* **PROBLEM TO WORK ON**:
According to the text on TV and live streaming in Australia, what percentage of internet users aged from 16 to 64 owned a smart TV in H1 2021?

* **TEXT SHOWN**:
************

The role of TV is still important, but it is undeniable that live streaming is growing favourable among consumers – and their demand for digital is not going away, especially in Australia, one of the most advanced and consolidated marketplaces for CTV and digital video advertising.

For the first time, more than half (52.5%)  of internet users aged from 16 to 64 owned a smart TV in H1 2021, versus 48.1% in H1 2020. Online TV and video viewing overtook linear TV viewing among internet users in Australia in 2020 and the trend continues with 88.6% of Australians streaming video-on-demand (VOD) content in H1 2021[1].

Advertisers who have long been reliant on television now need to go ‘beyond linear TV’ and look for platforms that support their needs for all channels and formats. As digital consumption and online shopping have become dominant choices, media owners and advertisers are looking to achieve the same results and revenue through investment in these complementary channels.

Don’t forget the fourth party

While there is always a need for both the buy and sell side and their technology to collaborate within the ecosystem, it is important to remember the fourth party – the consumer.

TV has always been a part of our social fabric and co-viewing is common. TV safeguards the consumer ad experience and this needs to be replicated across other digital platforms, bringing the best of both worlds together.

************

* **RECORDED INFORMATION**:
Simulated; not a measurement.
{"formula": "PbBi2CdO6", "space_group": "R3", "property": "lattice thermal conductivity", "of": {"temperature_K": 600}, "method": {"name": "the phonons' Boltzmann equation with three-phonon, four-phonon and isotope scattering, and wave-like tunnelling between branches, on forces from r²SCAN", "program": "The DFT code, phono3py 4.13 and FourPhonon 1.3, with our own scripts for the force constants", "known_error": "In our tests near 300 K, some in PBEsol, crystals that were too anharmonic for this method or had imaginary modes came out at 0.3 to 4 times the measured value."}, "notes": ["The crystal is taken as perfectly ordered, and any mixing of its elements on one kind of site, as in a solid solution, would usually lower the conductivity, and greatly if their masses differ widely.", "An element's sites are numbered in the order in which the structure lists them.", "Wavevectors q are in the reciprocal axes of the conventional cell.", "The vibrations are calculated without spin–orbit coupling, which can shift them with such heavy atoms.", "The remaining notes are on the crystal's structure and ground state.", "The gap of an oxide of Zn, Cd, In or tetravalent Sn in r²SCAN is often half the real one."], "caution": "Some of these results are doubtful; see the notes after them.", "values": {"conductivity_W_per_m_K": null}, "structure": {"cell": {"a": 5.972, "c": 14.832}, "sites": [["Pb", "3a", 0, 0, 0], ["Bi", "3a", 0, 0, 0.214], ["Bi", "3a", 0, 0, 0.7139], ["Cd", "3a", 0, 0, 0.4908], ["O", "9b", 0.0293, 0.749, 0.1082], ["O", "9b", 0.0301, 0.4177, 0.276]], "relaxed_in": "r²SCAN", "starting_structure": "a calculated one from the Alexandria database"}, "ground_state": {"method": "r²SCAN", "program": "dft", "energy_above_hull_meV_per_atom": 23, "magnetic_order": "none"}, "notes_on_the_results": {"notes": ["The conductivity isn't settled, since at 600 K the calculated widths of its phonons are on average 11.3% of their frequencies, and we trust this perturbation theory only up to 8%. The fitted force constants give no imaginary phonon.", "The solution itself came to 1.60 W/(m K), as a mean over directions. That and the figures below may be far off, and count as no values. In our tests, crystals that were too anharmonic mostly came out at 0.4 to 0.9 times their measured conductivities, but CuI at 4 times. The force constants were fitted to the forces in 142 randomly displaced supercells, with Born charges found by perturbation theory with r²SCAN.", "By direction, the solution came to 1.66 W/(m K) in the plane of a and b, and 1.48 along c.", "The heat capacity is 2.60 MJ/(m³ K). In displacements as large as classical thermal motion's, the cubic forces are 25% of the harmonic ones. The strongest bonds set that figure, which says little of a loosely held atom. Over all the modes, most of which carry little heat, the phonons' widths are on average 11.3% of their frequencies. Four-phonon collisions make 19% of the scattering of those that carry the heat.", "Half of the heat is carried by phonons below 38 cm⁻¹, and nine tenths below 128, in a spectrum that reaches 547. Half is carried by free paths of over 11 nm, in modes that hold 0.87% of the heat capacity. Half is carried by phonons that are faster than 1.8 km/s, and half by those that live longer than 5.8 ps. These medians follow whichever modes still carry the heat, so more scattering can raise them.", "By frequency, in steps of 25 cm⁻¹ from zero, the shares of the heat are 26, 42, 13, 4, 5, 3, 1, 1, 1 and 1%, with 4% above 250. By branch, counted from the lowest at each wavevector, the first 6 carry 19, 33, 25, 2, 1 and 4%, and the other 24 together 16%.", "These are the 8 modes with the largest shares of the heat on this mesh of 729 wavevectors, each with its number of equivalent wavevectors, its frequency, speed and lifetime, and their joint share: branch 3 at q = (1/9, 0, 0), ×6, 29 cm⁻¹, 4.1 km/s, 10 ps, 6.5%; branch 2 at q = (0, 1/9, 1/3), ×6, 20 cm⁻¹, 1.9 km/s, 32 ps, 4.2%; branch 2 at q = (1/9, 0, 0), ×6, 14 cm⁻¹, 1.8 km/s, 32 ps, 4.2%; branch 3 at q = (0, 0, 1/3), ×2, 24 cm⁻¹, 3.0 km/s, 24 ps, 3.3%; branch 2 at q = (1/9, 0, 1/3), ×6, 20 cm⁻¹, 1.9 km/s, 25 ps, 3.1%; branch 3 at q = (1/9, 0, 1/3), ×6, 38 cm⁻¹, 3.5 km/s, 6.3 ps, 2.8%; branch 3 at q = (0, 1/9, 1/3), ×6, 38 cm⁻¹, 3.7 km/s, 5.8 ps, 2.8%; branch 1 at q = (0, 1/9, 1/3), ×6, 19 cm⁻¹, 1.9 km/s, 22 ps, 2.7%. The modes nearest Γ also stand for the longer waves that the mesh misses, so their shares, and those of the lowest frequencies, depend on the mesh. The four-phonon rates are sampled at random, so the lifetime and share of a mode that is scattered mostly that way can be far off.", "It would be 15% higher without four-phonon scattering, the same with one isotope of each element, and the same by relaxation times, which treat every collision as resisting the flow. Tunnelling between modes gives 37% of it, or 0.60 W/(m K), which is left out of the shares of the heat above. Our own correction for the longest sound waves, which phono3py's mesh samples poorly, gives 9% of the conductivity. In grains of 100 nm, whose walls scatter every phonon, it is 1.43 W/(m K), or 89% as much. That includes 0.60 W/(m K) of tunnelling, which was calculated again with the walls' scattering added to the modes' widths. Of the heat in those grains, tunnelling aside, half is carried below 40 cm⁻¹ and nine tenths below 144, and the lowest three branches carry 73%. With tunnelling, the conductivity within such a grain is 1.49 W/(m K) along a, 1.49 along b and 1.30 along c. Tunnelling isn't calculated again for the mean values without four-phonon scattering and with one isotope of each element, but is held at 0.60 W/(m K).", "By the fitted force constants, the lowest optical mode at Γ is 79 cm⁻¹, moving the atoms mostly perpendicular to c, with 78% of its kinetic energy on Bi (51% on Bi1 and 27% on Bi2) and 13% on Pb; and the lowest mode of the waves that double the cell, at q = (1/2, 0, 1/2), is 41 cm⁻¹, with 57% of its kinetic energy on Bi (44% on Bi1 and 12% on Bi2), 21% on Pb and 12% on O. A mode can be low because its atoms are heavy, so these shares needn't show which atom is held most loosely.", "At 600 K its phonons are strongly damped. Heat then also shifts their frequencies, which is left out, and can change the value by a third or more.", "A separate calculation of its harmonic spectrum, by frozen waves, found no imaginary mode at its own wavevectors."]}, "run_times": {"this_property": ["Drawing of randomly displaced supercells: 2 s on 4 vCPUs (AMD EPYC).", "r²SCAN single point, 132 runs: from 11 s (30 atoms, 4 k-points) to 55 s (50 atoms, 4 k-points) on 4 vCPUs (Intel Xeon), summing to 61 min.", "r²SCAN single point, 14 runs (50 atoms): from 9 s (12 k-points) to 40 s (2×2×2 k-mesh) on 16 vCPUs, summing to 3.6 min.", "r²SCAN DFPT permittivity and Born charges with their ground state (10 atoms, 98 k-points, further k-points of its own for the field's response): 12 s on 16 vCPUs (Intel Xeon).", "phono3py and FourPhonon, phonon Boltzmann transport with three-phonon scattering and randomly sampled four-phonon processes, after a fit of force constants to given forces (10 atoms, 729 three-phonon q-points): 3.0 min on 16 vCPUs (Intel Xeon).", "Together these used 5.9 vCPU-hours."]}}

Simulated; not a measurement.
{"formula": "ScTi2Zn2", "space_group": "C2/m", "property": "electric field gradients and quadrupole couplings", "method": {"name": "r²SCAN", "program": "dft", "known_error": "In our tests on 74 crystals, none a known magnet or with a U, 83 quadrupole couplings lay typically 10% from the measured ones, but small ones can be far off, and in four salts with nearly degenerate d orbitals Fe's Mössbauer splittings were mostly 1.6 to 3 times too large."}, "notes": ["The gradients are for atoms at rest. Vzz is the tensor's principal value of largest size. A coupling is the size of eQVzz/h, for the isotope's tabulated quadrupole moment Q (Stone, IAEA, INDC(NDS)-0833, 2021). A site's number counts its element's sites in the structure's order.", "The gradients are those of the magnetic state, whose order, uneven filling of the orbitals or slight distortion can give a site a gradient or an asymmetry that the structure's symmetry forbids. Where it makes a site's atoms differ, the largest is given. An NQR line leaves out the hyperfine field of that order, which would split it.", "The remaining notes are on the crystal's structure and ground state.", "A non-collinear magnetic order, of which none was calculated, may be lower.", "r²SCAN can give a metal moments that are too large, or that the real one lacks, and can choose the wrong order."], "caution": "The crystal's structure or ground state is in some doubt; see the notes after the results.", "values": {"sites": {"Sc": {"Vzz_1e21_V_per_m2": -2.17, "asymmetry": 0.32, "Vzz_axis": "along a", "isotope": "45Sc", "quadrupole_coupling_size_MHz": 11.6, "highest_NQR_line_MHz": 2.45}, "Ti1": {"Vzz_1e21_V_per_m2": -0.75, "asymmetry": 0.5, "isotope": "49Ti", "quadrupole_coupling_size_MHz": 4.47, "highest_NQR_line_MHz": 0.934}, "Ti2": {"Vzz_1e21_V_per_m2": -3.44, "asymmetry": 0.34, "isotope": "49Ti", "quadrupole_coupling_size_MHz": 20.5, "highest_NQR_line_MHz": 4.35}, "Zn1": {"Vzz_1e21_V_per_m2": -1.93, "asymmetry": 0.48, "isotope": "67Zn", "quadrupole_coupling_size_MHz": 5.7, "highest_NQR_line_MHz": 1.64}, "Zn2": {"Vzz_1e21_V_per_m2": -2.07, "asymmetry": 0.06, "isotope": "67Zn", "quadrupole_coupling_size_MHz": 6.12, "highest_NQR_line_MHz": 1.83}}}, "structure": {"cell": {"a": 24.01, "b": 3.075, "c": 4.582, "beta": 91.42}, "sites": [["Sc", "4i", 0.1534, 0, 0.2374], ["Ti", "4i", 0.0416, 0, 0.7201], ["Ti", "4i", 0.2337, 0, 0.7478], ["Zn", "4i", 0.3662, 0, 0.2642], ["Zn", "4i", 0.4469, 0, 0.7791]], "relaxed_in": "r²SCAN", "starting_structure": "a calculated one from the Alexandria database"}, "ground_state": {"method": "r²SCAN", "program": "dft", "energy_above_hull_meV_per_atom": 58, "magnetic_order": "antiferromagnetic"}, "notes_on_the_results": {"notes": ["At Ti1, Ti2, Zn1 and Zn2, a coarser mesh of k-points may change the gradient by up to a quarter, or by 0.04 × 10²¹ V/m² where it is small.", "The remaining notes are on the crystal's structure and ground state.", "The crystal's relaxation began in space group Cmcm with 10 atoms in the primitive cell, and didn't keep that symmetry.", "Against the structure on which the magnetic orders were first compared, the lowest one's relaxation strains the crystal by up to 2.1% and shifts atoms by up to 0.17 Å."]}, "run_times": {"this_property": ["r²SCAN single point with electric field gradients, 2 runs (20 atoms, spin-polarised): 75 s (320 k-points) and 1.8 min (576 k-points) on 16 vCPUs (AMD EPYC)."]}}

************

* **ANSWER FOR THE TASK**:
52.5%